A source told Reuters that “France and Germany have indicated in the context of the Eurogroup that Portugal should apply for help sooner rather than later.” All parties have denied the discussions to keep the international global markets from decisions that Portugal may default.
The irony of the move by the EU is that premature discussion of a bailout which is pressed on the nation before it has exhausted its other options will almost certainly cause a sharp increase in the fear that Spain or Italy could be the next victim of huge budget deficits and unsustainable debt. A push to force Portugal to take money could trigger a rapid rise in the amount that Spain will have to pay for its sovereign debt.
Portugal might be a firewall to effectively stop or at least mute concerns about contagion in the region. That is only true if Portugal has the chance to prove its case that it does not need money. The amount should be as modest as possible and be put into Portugal’s treasury on favorable terms if a rescue becomes a necessity. One of the concerns about the money loaned to Ireland and Greece is that interest rates they pay are still too high to be sustained by slow-growing economies in nations that will take years to bring down deficits which have ballooned to crippling levels.

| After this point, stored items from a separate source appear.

| 900 | 3×10¹⁹ | −0.304 | +531 | +532 | +440 | +433 | +457 | 1.10×10¹⁶ |
| 900 | 10²⁰ | −0.209 | +428 | +427 | +335 | +330 | +354 | 3.59×10¹⁶ |
| 900 | 3×10²⁰ | −0.117 | +334 | +329 | +238 | +239 | +263 | 1.01×10¹⁷ |
| 900 | 10²¹ | +0.001 | +227 | +214 | +129 | +152 | +173 | 2.81×10¹⁷ |

With four different tenths of the k-points left out of the fit, the mean S at 300 K and 10¹⁹ holes per cm³ is +435.5, +436.0, +436.2 and +435.9.

With electrons, BoltzTraP2's sums give the following, with S in μV/K:

| T (K) | Net doping per cm³ | Fermi level into the band (eV) | S xx | S yy | S zz | Mean S | Mean S in the second model | σ/τ (S/(m s)) |
| --- | --- | --- | --- | --- | --- | --- | --- | --- |
| 300 | 10¹⁷ | −0.159 | −735 | −688 | −733 | −735 | −686 | 2.05×10¹⁵ |
| 300 | 3×10¹⁷ | −0.130 | −641 | −593 | −638 | −640 | −591 | 6.15×10¹⁵ |
| 300 | 10¹⁸ | −0.099 | −537 | −490 | −535 | −536 | −488 | 2.05×10¹⁶ |
| 300 | 3×10¹⁸ | −0.070 | −443 | −395 | −440 | −442 | −394 | 6.13×10¹⁶ |
| 300 | 10¹⁹ | −0.038 | −340 | −292 | −338 | −339 | −293 | 2.03×10¹⁷ |
| 300 | 3×10¹⁹ | −0.006 | −247 | −199 | −245 | −247 | −207 | 6.01×10¹⁷ |
| 300 | 10²⁰ | +0.037 | −148 | −101 | −148 | −150 | −122 | 1.91×10¹⁸ |
| 300 | 3×10²⁰ | +0.099 | −64 | −28 | −62 | −66 | −45 | 4.96×10¹⁸ |
| 300 | 10²¹ | +0.218 | +33 | +34 | +49 | +41 | +79 | 6.19×10¹⁸ |
| 600 | 10¹⁷ | −0.374 | −791 | −751 | −789 | −792 | −761 | 1.56×10¹⁵ |
| 600 | 3×10¹⁷ | −0.318 | −696 | −657 | −694 | −697 | −666 | 4.68×10¹⁵ |
| 600 | 10¹⁸ | −0.255 | −592 | −553 | −590 | −593 | −563 | 1.56×10¹⁶ |
| 600 | 3×10¹⁸ | −0.198 | −498 | −458 | −495 | −499 | −468 | 4.67×10¹⁶ |
| 600 | 10¹⁹ | −0.135 | −394 | −355 | −392 | −395 | −365 | 1.55×10¹⁷ |
| 600 | 3×10¹⁹ | −0.076 | −299 | −260 | −297 | −300 | −271 | 4.57×10¹⁷ |
| 600 | 10²⁰ | −0.005 | −195 | −157 | −192 | −196 | −169 | 1.44×10¹⁸ |
| 600 | 3×10²⁰ | +0.075 | −98 | −66 | −95 | −99 | −73 | 3.62×10¹⁸ |
| 600 | 10²¹ | +0.203 | +19 | +31 | +14 | +15 | +51 | 5.43×10¹⁸ |
| 900 | 10¹⁷ | −0.613 | −816 | −788 | −815 | −818 | −793 | 1.11×10¹⁵ |
| 900 | 3×10¹⁷ | −0.527 | −722 | −693 | −721 | −723 | −699 | 3.32×10¹⁵ |
| 900 | 10¹⁸ | −0.434 | −618 | −589 | −617 | −620 | −595 | 1.11×10¹⁶ |
| 900 | 3×10¹⁸ | −0.348 | −523 | −495 | −522 | −525 | −500 | 3.31×10¹⁶ |
| 900 | 10¹⁹ | −0.254 | −419 | −391 | −418 | −421 | −396 | 1.10×10¹⁷ |
| 900 | 3×10¹⁹ | −0.167 | −324 | −296 | −323 | −326 | −301 | 3.24×10¹⁷ |
| 900 | 10²⁰ | −0.067 | −219 | −192 | −218 | −221 | −197 | 1.02×10¹⁸ |
| 900 | 3×10²⁰ | +0.036 | −121 | −97 | −120 | −123 | −98 | 2.58×10¹⁸ |
| 900 | 10²¹ | +0.185 | +1 | +13 | −7 | −6 | +25 | 4.45×10¹⁸ |

With four different tenths of the k-points left out of the fit, the mean S at 300 K and 10¹⁹ electrons per cm³ is −341.1, −339.9, −336.6 and −340.4.

### Limits

The error bar on a Seebeck coefficient from the bands alone is its largest change when a tenth of the k-points is left out of the fit. That covers the sampling alone, and not the functional or the model. Along (0.08, 0.94, −0.32) the electrons' mass is over 3, so their motion that way would be by hopping, and band transport's values along it aren't to be believed. Spin–orbit coupling is left out of S4, though heavy elements make up much of a band edge in the run that relaxed the cell, so that side's mass is uncertain. No power factor is given for holes. The holes' conductivity mass is over 3 electron masses, so they would go only about an atomic spacing between collisions, and band transport doesn't describe them. No power factor is given for electrons. It would need the static permittivity and the elastic constants of this cell from DFT. The holes are so heavy that they may hop, and the Seebeck coefficient of a band then doesn't apply. The bands are taken as rigid, and as they are at 0 K. Whether the crystal can be doped so far, or survives these temperatures, isn't decided here.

A Portugal rescue becomes a self fulfilling prophecy if the large members of the EU seem to be in a rush to accomplish it. Concerns are increasing that a Portugal bailout could cost $100 billion. A bailout of Spain could cost three times that much. Portugal could be the domino that knocked Spain down. The EU probably cannot finance both nations immediately which makes the worries of international investors more reasonable
The EU needs to be careful that it may get what it wishes for. Portugal needs to determine its own financial future, even if that is only remotely possible and request any aid systematically. Otherwise, the panic about Europe will only spread.